Write out all of the entries, matching the original exactly.

[Saved data entries]
Content starts
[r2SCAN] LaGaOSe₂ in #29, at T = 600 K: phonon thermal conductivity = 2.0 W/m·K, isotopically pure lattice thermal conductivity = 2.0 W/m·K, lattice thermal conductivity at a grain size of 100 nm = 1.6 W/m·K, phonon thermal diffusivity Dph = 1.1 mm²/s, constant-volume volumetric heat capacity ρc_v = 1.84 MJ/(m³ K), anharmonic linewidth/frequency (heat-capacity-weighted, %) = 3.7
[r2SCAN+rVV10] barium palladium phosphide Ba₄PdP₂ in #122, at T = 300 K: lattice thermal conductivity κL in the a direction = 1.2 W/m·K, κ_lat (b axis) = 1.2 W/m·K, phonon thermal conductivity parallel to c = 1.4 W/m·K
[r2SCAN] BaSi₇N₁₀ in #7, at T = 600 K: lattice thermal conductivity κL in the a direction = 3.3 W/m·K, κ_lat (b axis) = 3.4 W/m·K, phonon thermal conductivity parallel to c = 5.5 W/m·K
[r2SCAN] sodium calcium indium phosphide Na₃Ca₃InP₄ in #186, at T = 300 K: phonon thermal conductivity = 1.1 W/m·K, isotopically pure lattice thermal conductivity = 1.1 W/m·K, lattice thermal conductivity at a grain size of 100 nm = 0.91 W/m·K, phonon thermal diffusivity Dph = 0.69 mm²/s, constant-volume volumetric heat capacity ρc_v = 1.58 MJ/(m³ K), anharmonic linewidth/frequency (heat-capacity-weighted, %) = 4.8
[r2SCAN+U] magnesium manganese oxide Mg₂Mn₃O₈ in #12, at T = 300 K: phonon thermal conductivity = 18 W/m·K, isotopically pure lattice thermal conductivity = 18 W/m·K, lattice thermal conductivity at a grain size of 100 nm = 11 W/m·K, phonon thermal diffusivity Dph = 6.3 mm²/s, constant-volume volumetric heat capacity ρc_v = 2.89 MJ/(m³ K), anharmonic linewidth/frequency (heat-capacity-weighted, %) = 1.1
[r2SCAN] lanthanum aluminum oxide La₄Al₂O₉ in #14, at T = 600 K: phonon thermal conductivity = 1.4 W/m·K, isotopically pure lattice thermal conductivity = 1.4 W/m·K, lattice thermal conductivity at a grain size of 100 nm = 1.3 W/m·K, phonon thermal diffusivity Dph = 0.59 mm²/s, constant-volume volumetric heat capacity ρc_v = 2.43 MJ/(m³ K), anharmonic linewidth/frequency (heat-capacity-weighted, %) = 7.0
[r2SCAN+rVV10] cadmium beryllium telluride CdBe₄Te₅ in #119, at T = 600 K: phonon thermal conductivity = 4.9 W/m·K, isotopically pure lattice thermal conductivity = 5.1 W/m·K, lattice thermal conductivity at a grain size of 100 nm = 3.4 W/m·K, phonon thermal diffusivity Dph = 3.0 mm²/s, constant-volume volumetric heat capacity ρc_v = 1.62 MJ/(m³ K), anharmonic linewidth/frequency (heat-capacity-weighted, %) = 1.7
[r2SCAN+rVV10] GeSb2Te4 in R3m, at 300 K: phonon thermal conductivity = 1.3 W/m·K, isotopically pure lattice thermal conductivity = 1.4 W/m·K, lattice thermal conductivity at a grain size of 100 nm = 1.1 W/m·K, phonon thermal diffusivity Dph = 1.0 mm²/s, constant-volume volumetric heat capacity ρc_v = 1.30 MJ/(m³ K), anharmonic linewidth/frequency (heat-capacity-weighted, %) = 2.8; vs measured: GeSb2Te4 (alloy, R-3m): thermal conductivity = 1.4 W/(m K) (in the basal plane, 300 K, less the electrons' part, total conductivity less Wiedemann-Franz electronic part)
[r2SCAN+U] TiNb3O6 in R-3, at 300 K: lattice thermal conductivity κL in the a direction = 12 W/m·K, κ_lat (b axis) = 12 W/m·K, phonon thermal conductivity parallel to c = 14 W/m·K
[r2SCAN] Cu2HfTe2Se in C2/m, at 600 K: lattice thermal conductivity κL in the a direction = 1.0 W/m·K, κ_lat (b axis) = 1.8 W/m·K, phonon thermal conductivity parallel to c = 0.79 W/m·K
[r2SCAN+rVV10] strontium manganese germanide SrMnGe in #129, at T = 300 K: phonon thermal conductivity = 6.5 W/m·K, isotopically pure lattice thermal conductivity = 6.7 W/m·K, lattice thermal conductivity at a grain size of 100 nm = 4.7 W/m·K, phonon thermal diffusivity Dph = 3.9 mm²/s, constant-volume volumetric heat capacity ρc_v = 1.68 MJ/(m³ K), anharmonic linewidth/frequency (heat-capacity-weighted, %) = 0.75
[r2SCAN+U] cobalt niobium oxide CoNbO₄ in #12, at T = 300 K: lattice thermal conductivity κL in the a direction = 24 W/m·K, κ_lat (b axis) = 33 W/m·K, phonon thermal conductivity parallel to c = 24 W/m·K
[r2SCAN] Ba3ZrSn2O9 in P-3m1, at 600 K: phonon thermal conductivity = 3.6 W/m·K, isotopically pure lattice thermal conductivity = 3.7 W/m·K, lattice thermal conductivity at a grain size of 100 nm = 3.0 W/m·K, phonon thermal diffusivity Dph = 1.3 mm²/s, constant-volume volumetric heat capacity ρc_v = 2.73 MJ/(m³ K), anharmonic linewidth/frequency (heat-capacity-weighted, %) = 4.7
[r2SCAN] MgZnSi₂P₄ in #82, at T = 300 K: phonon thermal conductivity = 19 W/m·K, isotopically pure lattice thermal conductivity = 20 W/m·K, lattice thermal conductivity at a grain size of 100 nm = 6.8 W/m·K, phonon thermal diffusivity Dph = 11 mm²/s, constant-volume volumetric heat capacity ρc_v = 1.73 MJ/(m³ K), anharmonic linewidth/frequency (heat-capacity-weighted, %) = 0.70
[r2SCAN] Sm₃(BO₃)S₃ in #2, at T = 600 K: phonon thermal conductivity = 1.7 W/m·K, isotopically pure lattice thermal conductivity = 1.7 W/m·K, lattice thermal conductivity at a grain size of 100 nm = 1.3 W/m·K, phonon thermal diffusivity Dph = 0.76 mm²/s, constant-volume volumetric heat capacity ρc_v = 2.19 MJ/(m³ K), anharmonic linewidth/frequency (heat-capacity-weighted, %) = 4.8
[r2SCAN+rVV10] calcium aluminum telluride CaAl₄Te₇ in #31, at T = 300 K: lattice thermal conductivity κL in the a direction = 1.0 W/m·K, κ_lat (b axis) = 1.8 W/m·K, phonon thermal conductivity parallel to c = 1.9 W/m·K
Content ends
TASK OUTPUT:
[r2SCAN] LaGaOSe₂ in #29, at T = 600 K: phonon thermal conductivity = 2.0 W/m·K, isotopically pure lattice thermal conductivity = 2.0 W/m·K, lattice thermal conductivity at a grain size of 100 nm = 1.6 W/m·K, phonon thermal diffusivity Dph = 1.1 mm²/s, constant-volume volumetric heat capacity ρc_v = 1.84 MJ/(m³ K), anharmonic linewidth/frequency (heat-capacity-weighted, %) = 3.7
[r2SCAN+rVV10] barium palladium phosphide Ba₄PdP₂ in #122, at T = 300 K: lattice thermal conductivity κL in the a direction = 1.2 W/m·K, κ_lat (b axis) = 1.2 W/m·K, phonon thermal conductivity parallel to c = 1.4 W/m·K
[r2SCAN] BaSi₇N₁₀ in #7, at T = 600 K: lattice thermal conductivity κL in the a direction = 3.3 W/m·K, κ_lat (b axis) = 3.4 W/m·K, phonon thermal conductivity parallel to c = 5.5 W/m·K
[r2SCAN] sodium calcium indium phosphide Na₃Ca₃InP₄ in #186, at T = 300 K: phonon thermal conductivity = 1.1 W/m·K, isotopically pure lattice thermal conductivity = 1.1 W/m·K, lattice thermal conductivity at a grain size of 100 nm = 0.91 W/m·K, phonon thermal diffusivity Dph = 0.69 mm²/s, constant-volume volumetric heat capacity ρc_v = 1.58 MJ/(m³ K), anharmonic linewidth/frequency (heat-capacity-weighted, %) = 4.8
[r2SCAN+U] magnesium manganese oxide Mg₂Mn₃O₈ in #12, at T = 300 K: phonon thermal conductivity = 18 W/m·K, isotopically pure lattice thermal conductivity = 18 W/m·K, lattice thermal conductivity at a grain size of 100 nm = 11 W/m·K, phonon thermal diffusivity Dph = 6.3 mm²/s, constant-volume volumetric heat capacity ρc_v = 2.89 MJ/(m³ K), anharmonic linewidth/frequency (heat-capacity-weighted, %) = 1.1
[r2SCAN] lanthanum aluminum oxide La₄Al₂O₉ in #14, at T = 600 K: phonon thermal conductivity = 1.4 W/m·K, isotopically pure lattice thermal conductivity = 1.4 W/m·K, lattice thermal conductivity at a grain size of 100 nm = 1.3 W/m·K, phonon thermal diffusivity Dph = 0.59 mm²/s, constant-volume volumetric heat capacity ρc_v = 2.43 MJ/(m³ K), anharmonic linewidth/frequency (heat-capacity-weighted, %) = 7.0
[r2SCAN+rVV10] cadmium beryllium telluride CdBe₄Te₅ in #119, at T = 600 K: phonon thermal conductivity = 4.9 W/m·K, isotopically pure lattice thermal conductivity = 5.1 W/m·K, lattice thermal conductivity at a grain size of 100 nm = 3.4 W/m·K, phonon thermal diffusivity Dph = 3.0 mm²/s, constant-volume volumetric heat capacity ρc_v = 1.62 MJ/(m³ K), anharmonic linewidth/frequency (heat-capacity-weighted, %) = 1.7
[r2SCAN+rVV10] GeSb2Te4 in R3m, at 300 K: phonon thermal conductivity = 1.3 W/m·K, isotopically pure lattice thermal conductivity = 1.4 W/m·K, lattice thermal conductivity at a grain size of 100 nm = 1.1 W/m·K, phonon thermal diffusivity Dph = 1.0 mm²/s, constant-volume volumetric heat capacity ρc_v = 1.30 MJ/(m³ K), anharmonic linewidth/frequency (heat-capacity-weighted, %) = 2.8; vs measured: GeSb2Te4 (alloy, R-3m): thermal conductivity = 1.4 W/(m K) (in the basal plane, 300 K, less the electrons' part, total conductivity less Wiedemann-Franz electronic part)
[r2SCAN+U] TiNb3O6 in R-3, at 300 K: lattice thermal conductivity κL in the a direction = 12 W/m·K, κ_lat (b axis) = 12 W/m·K, phonon thermal conductivity parallel to c = 14 W/m·K
[r2SCAN] Cu2HfTe2Se in C2/m, at 600 K: lattice thermal conductivity κL in the a direction = 1.0 W/m·K, κ_lat (b axis) = 1.8 W/m·K, phonon thermal conductivity parallel to c = 0.79 W/m·K
[r2SCAN+rVV10] strontium manganese germanide SrMnGe in #129, at T = 300 K: phonon thermal conductivity = 6.5 W/m·K, isotopically pure lattice thermal conductivity = 6.7 W/m·K, lattice thermal conductivity at a grain size of 100 nm = 4.7 W/m·K, phonon thermal diffusivity Dph = 3.9 mm²/s, constant-volume volumetric heat capacity ρc_v = 1.68 MJ/(m³ K), anharmonic linewidth/frequency (heat-capacity-weighted, %) = 0.75
[r2SCAN+U] cobalt niobium oxide CoNbO₄ in #12, at T = 300 K: lattice thermal conductivity κL in the a direction = 24 W/m·K, κ_lat (b axis) = 33 W/m·K, phonon thermal conductivity parallel to c = 24 W/m·K
[r2SCAN] Ba3ZrSn2O9 in P-3m1, at 600 K: phonon thermal conductivity = 3.6 W/m·K, isotopically pure lattice thermal conductivity = 3.7 W/m·K, lattice thermal conductivity at a grain size of 100 nm = 3.0 W/m·K, phonon thermal diffusivity Dph = 1.3 mm²/s, constant-volume volumetric heat capacity ρc_v = 2.73 MJ/(m³ K), anharmonic linewidth/frequency (heat-capacity-weighted, %) = 4.7
[r2SCAN] MgZnSi₂P₄ in #82, at T = 300 K: phonon thermal conductivity = 19 W/m·K, isotopically pure lattice thermal conductivity = 20 W/m·K, lattice thermal conductivity at a grain size of 100 nm = 6.8 W/m·K, phonon thermal diffusivity Dph = 11 mm²/s, constant-volume volumetric heat capacity ρc_v = 1.73 MJ/(m³ K), anharmonic linewidth/frequency (heat-capacity-weighted, %) = 0.70
[r2SCAN] Sm₃(BO₃)S₃ in #2, at T = 600 K: phonon thermal conductivity = 1.7 W/m·K, isotopically pure lattice thermal conductivity = 1.7 W/m·K, lattice thermal conductivity at a grain size of 100 nm = 1.3 W/m·K, phonon thermal diffusivity Dph = 0.76 mm²/s, constant-volume volumetric heat capacity ρc_v = 2.19 MJ/(m³ K), anharmonic linewidth/frequency (heat-capacity-weighted, %) = 4.8
[r2SCAN+rVV10] calcium aluminum telluride CaAl₄Te₇ in #31, at T = 300 K: lattice thermal conductivity κL in the a direction = 1.0 W/m·K, κ_lat (b axis) = 1.8 W/m·K, phonon thermal conductivity parallel to c = 1.9 W/m·K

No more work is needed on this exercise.